Brexit: new public vote should decide

Submitted by AWL on 10 April, 2019 - 11:38 Author: Editorial
voted for shambles

No deal Brexit? Theresa May’s Brexit formula, three times rejected by Parliament but somehow squeezed through on a fourth attempt?

May’s Brexit formula, tweaked to promise a permanent customs union with the EU, and — to Labour’s shame! - pushed through with Labour front-bench support?

A long Brexit delay — ending with pretty much the same options?

Any of those options, but conditional on a new referendum to accept the favoured option or go for Remain?

The Tory back benches rebelling, forcing May out of office, precipitating an early general election?

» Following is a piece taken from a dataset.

Calculations on a carbon dopant on a nitrogen site (site 1 of 2) in Y$_{5}$ZrN$_{6}$ in C2/m (1 out of 18) with optPBE-vdW yield a N(E) within ~0.4 eV of E$_{F}$ of 0.110 states/eV per atom. Calculations on an aluminum dopant on a zinc site (site 2 of 4) in CdHg$_{3}$Zn$_{4}$S$_{8}$ in P3m1 (1 out of 12) with DFT-LDA (remark: doubtful: it includes the strain energy of another functional's geometry) yield an energy of substitution of 0.3 eV. With r2SCAN meta-GGA, we obtain for In4AlSb5 in I-4 an a-axis length of 10.23 angstrom and a c lattice constant of 6.477 angstrom. Calculations on SrAlSiH (11$\bar{2}$0) in P3m1 (12.6 Å thick layer) with HSE06 hybrid DFT yield a surface energy of 1.0 J/m^2. With HSE06 hybrid DFT, we obtain for Ag$_{2}$CdGeS$_{4}$ in I$\bar{4}$ a mass per unit volume of 4.714 g/cm3, a mean NN distance of 2.355 angstrom, an a-axis length of 5.813 angstrom, a c lattice constant of 11.03 angstrom and a mean bond length at the S site for 4-fold coordination of 2.483 angstrom. As measured, Ag2CdGeS4 (orthorhombic) has a density of 4.827 g/cm³ (calculated from X-ray cell). With PET-OMat-S (machine-learned potential), we obtain for Pd$_{2}$AuSn$_{4}$ in R$\bar{3}$m a shear modulus (VRH average) of 20.53 GPa, a Hill-averaged Young's modulus of 56.62 GPa, an elastic modulus C$_{11}$ of 99.09 GPa, an elastic modulus C$_{12}$ of 75.23 GPa, an elastic modulus C$_{13}$ of 54.22 GPa and an elastic modulus C$_{33}$ of 136.1 GPa. Calculations on a neutral Co vacancy in B2 ZrCo in Pm-3m (32-atom cell, Zr-rich) with DFT (PBEsol) (remark: not the ground state) yield an energy of formation of 0.3 eV. With vdW-DF3-opt2, we obtain for InGa2N2As in Imm2 a V/N of 16 A^3/atom. With vdW-DF2, we obtain for the (110) surface of La2Ti2O7 in C2/m (17.3 Å film) an electron affinity of 2.8 eV. Calculations on ZrTi$_{5}$ (10$\bar{1}$0) in P$\bar{6}$2m (17.7 Å thick layer) with r2SCAN+rVV10 yield a calculated E$_{gap}$ of 0.0 eV. Calculations on a strontium dopant on an yttrium site (next to 1 Ni and 6 Pt) in Y$_{3}$Pt$_{2}$Ni in P2$_{1}$/m (1 out of 12) with r2SCAN+SOC (remark: doubtful: it includes the strain energy of another functional's geometry) yield an energy of substitution of 1.3 eV. Calculations on a neutral copper-on-scandium antisite (9-fold site) in Sc$_{2}$Cu$_{2}$Si$_{3}$ in P2$_{1}$/m (28 atoms per supercell) with DFT (PBEsol) yield a N(E) within ~0.4 eV of E$_{F}$ of 0.267 states/eV per atom. Calculations on a neutral platinum vacancy defect (site 2 of 4) in Hf$_{2}$Pt$_{9}$Sb in P4/mmm (24-atom cell, chemical potentials of the pure elements) with HSE06 hybrid DFT (remark: doubtful: it includes the strain energy of another functional's geometry) yield an energy of formation of 2.4 eV. Calculations on YAlSi in I4$_{1}$md with WC yield a calculated E$_{gap}$ of 0.0 eV. Calculations on a neutral Se-on-S antisite in Mg3CdS2Se2 in Cmm2 (32-atom cell, from the pure elements) with r2SCAN meta-GGA yield an energy of formation of 0.3 eV. With HSE06 hybrid DFT, we obtain for Ag2CdSiS2Se2 in Fmm2 a V/N of 24 A^3/atom. Calculations on Hf$_{3}$Ge$_{2}$ (1 0 1) in P4/mbm (9.7 Å thick layer) with r2SCAN+SOC yield a vacuum work function of 3.8 eV. With r2SCANh, we obtain for a lead dopant on an aluminum site in BeGaAlSe$_{4}$ in I$\bar{4}$ (1 out of 8) a calculated widest band gap in the vicinity of the Fermi level of 0.956 eV and a maximum local spin moment of 0.121 μ_B. Calculations on a neutral Mn vacancy in ZrMnGa5 in P4/mmm (28-atom cell, from the pure elements) with r2SCAN meta-GGA yield an energy of formation of 0.2 eV. With OFR2, we obtain for a neutral scandium vacancy defect (site 1 of 3) in Sc$_{2}$S$_{3}$ in R$\bar{3}$ (30 atoms per supercell) a calculated widest band gap in the vicinity of the Fermi level of 1.488 eV and a calculated HOMO-LUMO energy gap ΔE$_{HL}$ of 0.000 eV. Measurements on undoped Sc2S3 (Fddd) find a band gap of 2.8 eV. Calculations on a manganese dopant on a cobalt site in LaCoC$_{2}$ in Cc (1 out of 8) with BEEF-vdW yield a total spin magnetic moment of the cell of 1.999 μ_B and a maximum local spin moment of 2.018 μ_B. Calculations on the Ti₂PtAgAl₂(112̄0) surface in P6̄m2, no. 187 (t_film = 4.4 Å) with PET-OMat-S (machine-learned potential) yield a surface energy of 1.4 J/m^2. With DFT (PBEsol), we obtain for MnIr$_{3}$ (11$\bar{2}$0) in P$\bar{6}$m2 (6.7 Å thick layer) (remark: doubtful) a mean NN distance of 2.527 angstrom, a separation of the film's two opposite outermost atomic planes of 5.464 angstrom and a minimum interatomic distance of 2.482 angstrom. Calculations on K$_{2}$OsO$_{2}$Cl$_{4}$ (1 0 1) in I4/mmm (5.4 Å thick layer) with DFT (PBEsol) yield an electron affinity of 4.4 eV. With HSE06 hybrid DFT, we obtain for Ga5Sb2AsSe3 in Pmm2 a heat of formation of -0.5 eV atom⁻¹. Calculations on Ag3SbO4 in P-43n with DFT (PBEsol) yield a V/N of 15 A^3/atom. Calculations on Cu$_{3}$Ga$_{8}$Ge$_{4}$ in C2 with PET-OMat-S (machine-learned potential) yield a heat of formation of 0.0 eV atom⁻¹. With HSE06 hybrid DFT, we obtain for the (110) surface of rock-salt GaTe in Fm-3m (4.1 Å film) a N(E) within ~0.2 eV of E$_{F}$ of 0.256 states/eV per atom. Calculations on HfNi$_{2}$Te$_{3}$ (1 1 0) in C2/m (11.2 Å thick layer) with HSE12 (remark: doubtful: it includes the strain energy of another functional's geometry) yield a surface energy of 0.3 J/m^2. With DFT (PBEsol), we obtain for Pb$_{6}$STe$_{5}$ in P$\bar{3}$m1 (remark: without LO-TO splitting) a maximum zone-center phonon frequency (no LO-TO splitting) of 181 cm^-1. Calculations on a (001) film of BaY3Ru (about 13 Å thick (on the ordered crystal's own axes)) with HSE06 hybrid DFT yield a calculated E$_{gap}$ of 0.0 eV. With HSE06 hybrid DFT, we obtain for a neutral silicon vacancy defect (next to 7 Nb, 1 Pt and 1 Si) in Nb$_{2}$PtSi$_{2}$ in C2/m (30-atom cell, chemical potentials of the pure elements) (remark: doubtful: it includes the strain energy of another functional's geometry) an energy of formation of 2.4 eV.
Calculated properties

We ran r2SCAN on rhombohedral Ho$_6$RuO$_{12}$ (No. 148) and found that its density is 8.51 g cm⁻³ and its energy relative to the most stable decomposition products is 14 meV/atom. We ran r2SCAN on orthorhombic CsTlP$_2$S$_6$ (No. 44) and found that its density is 3.41 g cm⁻³, its energy relative to the most stable decomposition products is 6 meV/atom and its cohesive energy per atom is 3.35 eV atom⁻¹. When orthorhombic WMoN (No. 57) is calculated with r2SCAN, the density is 13.56 g cm⁻³, the energy relative to the most stable decomposition products is 74 meV/atom, the cohesive energy per atom is 6.42 eV atom⁻¹ and the N(E$_F$) is 0.38 per eV per atom. We ran r2SCAN on cubic NbRuSn (No. 216) and found that its density is 8.76 g cm⁻³, its energy relative to the most stable decomposition products is 145 meV/atom, its cohesive energy per atom is 5.52 eV atom⁻¹ and its N(E$_F$) is 1.52 per eV per atom. We ran r2SCAN on cubic Sc$_4$As$_3$Se (No. 221) and found that its density is 4.92 g cm⁻³, its energy relative to the most stable decomposition products is 8 meV/atom, its cohesive energy per atom is 5.10 eV atom⁻¹ and its N(E$_F$) is 0.24 per eV per atom. When cubic LiNbRhIn (No. 216) is calculated with r2SCAN+rVV10, the density is 8.47 g cm⁻³ and the cohesive energy per atom is 4.66 eV atom⁻¹. When tetragonal Pd$_5$GeSb (No. 123) is calculated with vdW-DF-cx, the density is 10.76 g cm⁻³, the energy relative to the most stable decomposition products is 27 meV/atom and the N(E$_F$) is 0.40 per eV per atom. We ran vdW-DF3-opt2 on monoclinic HfTe$_4$ (No. 11) and found that its density is 7.06 g cm⁻³ and its energy relative to the most stable decomposition products is 28 meV/atom. We ran SCAN on ZnSn2TeO8 (C2/m) and found that its density is 6.63 g cm⁻³. We ran vdW-DF3-opt2 on LiNdTe5Se (Pmmn) and found that its density is 6.15 g cm⁻³, its energy relative to the most stable decomposition products is 64 meV/atom and its N(E$_F$) is 0.31 per eV per atom. When tetragonal Sm$_2$IrO$_6$ (No. 88) is calculated with r2SCAN, the density is 7.89 g cm⁻³, the energy relative to the most stable decomposition products is 90 meV/atom and the N(E$_F$) is 0.00 per eV per atom. When monoclinic Ag$_4$NiMnAl$_2$O$_8$ (No. 10) is calculated with r2SCAN+U, the density is 6.63 g cm⁻³ and the energy relative to the most stable decomposition products is 6 meV/atom. When Cu3Co2AlO6 (P63/mcm) is calculated with r2SCAN+U, the density is 6.05 g cm⁻³ and the energy relative to the most stable decomposition products is -5 meV/atom. We ran r2SCAN+U on triclinic NaMo$_2$O$_4$ (No. 2) and found that its density is 4.87 g cm⁻³ and its energy relative to the most stable decomposition products is 89 meV/atom. We ran r2SCAN on monoclinic KTlRe$_2$O$_8$ (No. 4) and found that its density is 5.56 g cm⁻³, its energy relative to the most stable decomposition products is 24 meV/atom and its cohesive energy per atom is 5.23 eV atom⁻¹. When tetragonal Mo$_4$TcSiB$_2$ (No. 140) is calculated with r2SCAN, the density is 8.91 g cm⁻³, the energy relative to the most stable decomposition products is 29 meV/atom, the cohesive energy per atom is 6.13 eV atom⁻¹ and the N(E$_F$) is 0.68 per eV per atom. When tetragonal Zr$_2$Nb$_2$In (No. 129) is calculated with PBEsol, the density is 7.97 g cm⁻³ and the N(E$_F$) is 0.95 per eV per atom. We ran r2SCAN+rVV10 on tetragonal CsBa$_2$Bi$_4$O$_{12}$ (No. 123) and found that its density is 7.79 g cm⁻³, its cohesive energy per atom is 4.20 eV atom⁻¹ and its N(E$_F$) is 0.052 per eV per atom. We ran r2SCAN on monoclinic MoO$_2$ (No. 14) and found that its density is 6.47 g cm⁻³, its energy relative to the most stable decomposition products is -56 meV/atom, its cohesive energy per atom is 5.88 eV atom⁻¹ and its N(E$_F$) is 0.16 per eV per atom. In experiments on it, the density is 6.47 g/cm³ (given as specific gravity) and the cohesive energy is 6 eV per atom (heat of atomization of crystalline solid). When tetragonal La$_2$NiH$_6$ (No. 139) is calculated with HSE06, the density is 6.05 g cm⁻³. When monoclinic Ca(IO$_3$)$_2$ (No. 4) is calculated with r2SCAN+rVV10, the density is 4.64 g cm⁻³, the energy relative to the most stable decomposition products is 22 meV/atom and the cohesive energy per atom is 3.63 eV atom⁻¹. As measured, Ca(IO3)2 (lautarite, P21/c) has a density of 4.588 g/cm³ (calculated from cell, X-ray cell). When Bi2Pt2O7 (Fd-3m) is calculated with r2SCAN, the density is 10.79 g cm⁻³, the energy relative to the most stable decomposition products is 11 meV/atom and the cohesive energy per atom is 4.23 eV atom⁻¹. We ran r2SCAN on rhombohedral CrTiO$_3$ (No. 148) and found that its density is 4.88 g cm⁻³ and its cohesive energy per atom is 6.13 eV atom⁻¹. We ran r2SCAN+rVV10 on K2Te2 (Pbam) and found that its density is 3.96 g cm⁻³, its energy relative to the most stable decomposition products is 21 meV/atom and its cohesive energy per atom is 2.71 eV atom⁻¹. When hexagonal LaAlTeO$_6$ (No. 188) is calculated with r2SCAN, the density is 5.56 g cm⁻³, the energy relative to the most stable decomposition products is -30 meV/atom and the cohesive energy per atom is 5.57 eV atom⁻¹. When tetragonal CmScRh$_2$ (No. 123) is calculated with r2SCAN, the density is 11.12 g cm⁻³, the energy relative to the most stable decomposition products is 52 meV/atom, the cohesive energy per atom is 5.54 eV atom⁻¹ and the N(E$_F$) is 0.41 per eV per atom. When tetragonal V$_2$B (No. 136) is calculated with r2SCAN, the density is 5.22 g cm⁻³, the energy relative to the most stable decomposition products is 487 meV/atom, the cohesive energy per atom is 5.35 eV atom⁻¹ and the N(E$_F$) is 0.61 per eV per atom. When orthorhombic Ac$_2$Cu$_2$O$_5$ (No. 46) is calculated with r2SCAN+U, the density is 8.63 g cm⁻³ and the energy relative to the most stable decomposition products is 48 meV/atom. When tetragonal Ta$_2$W$_3$Si$_{10}$ (No. 139) is calculated with r2SCAN+rVV10, the density is 9.62 g cm⁻³, the energy relative to the most stable decomposition products is 31 meV/atom, the cohesive energy per atom is 6.37 eV atom⁻¹ and the N(E$_F$) is 0.18 per eV per atom. We ran r2SCAN+U on NiAs-type MnO and found that its density is 5.34 g cm⁻³ and its energy relative to the most stable decomposition products is 106 meV/atom. Measurements on MnO (manganosite, Fm-3m) find a density of 5.36 g/cm³. When tetragonal MgGa$_2$GeSb$_4$ (No. 121) is calculated with r2SCAN+rVV10, the density is 5.05 g cm⁻³, the energy relative to the most stable decomposition products is 57 meV/atom and the cohesive energy per atom is 3.04 eV atom⁻¹. We ran r2SCAN+rVV10 on rhombohedral Sn$_2$SbSe (No. 166) and found that its density is 6.65 g cm⁻³, its energy relative to the most stable decomposition products is 83 meV/atom, its cohesive energy per atom is 3.27 eV atom⁻¹ and its N(E$_F$) is 0.62 per eV per atom.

As Solidarity goes to press on 9 April, all those are possible. Indeed, possible within the next few days.

Remember, too, that “no deal” doesn’t actually mean “no deal”. Even the most right-wing Tory MP does not believe that Britain can build a wall in the English Channel and then live behind that wall without negotiations, deals, arrangements, treaties with the rest of the world.

It means a flurry of ad hoc formulas to keep planes flying and basic supplies moving. Backstopped by a set of rules (the WTO) every bit as capitalist as the EU but more opaque and less reformable. Followed by a frantic scurry to get new deals in the worst conditions.

One thing not in the kaleidoscope of options is the “Lexit” (left-wing Brexit) once favoured by some. The left-wingers who still back Brexit are reduced either to backing the Tory hard-right’s option (“no deal”) or to urging Labour’s leaders to try harder to get a common agreement with the Tories!

Two things are clear.

Those who campaigned for Brexit and have tried to push it through didn’t know what it meant and have no formula for doing it other than maybe one which most of them think to be bad but tolerable just because it will get Brexit “over the line”.

And going “over the line” means losing:

• rights to free movement; • rights to live with citizen status across the EU; • openings to work with labour movements across the EU for social levelling-up and democratic control of the economic integration across borders which (whatever the Tory hard-right say) has been a necessary fact of life for many decades; • and the “invisibility” of the border in Ireland.

The argument that “Britain voted in June 2016, and that’s that” falls down on many grounds.

Voted for what? Nearly three years on, the leaders of the Leave campaign, and the Tory leaders who said they would implement the June 2016 decision in a “strong and stable” way, still don’t know.

Their impasse shows us that the June 2016 vote resolved nothing. In any case, the bedrock of democracy is the right of the minority to debate and to seek to become a majority.

And the June 2016 vote excluded many of those most concerned.

It excluded EU migrants settled in Britain, although they are on electoral registers and vote in local and Euro-elections.

It excluded 16 and 17 year olds, although they had been able to vote in the Scottish independence referendum.

Migrants living in Britain are part of the society and should have the right to vote, not only in a new referendum on Europe, but in all elections.

The Tory government should be pushed out. We should force an early general election. Labour should call a special conference to resolve its line on Brexit. 80% or more of Labour members and Labour voters are for Remain.

Either by forcing the Tory government to call it, or by a newly-elected Labour government organising it, we should have a new public vote which allows the pro-Remain majority to express its will.

Build unions, not borders! Bring down borders! Workers’ unity!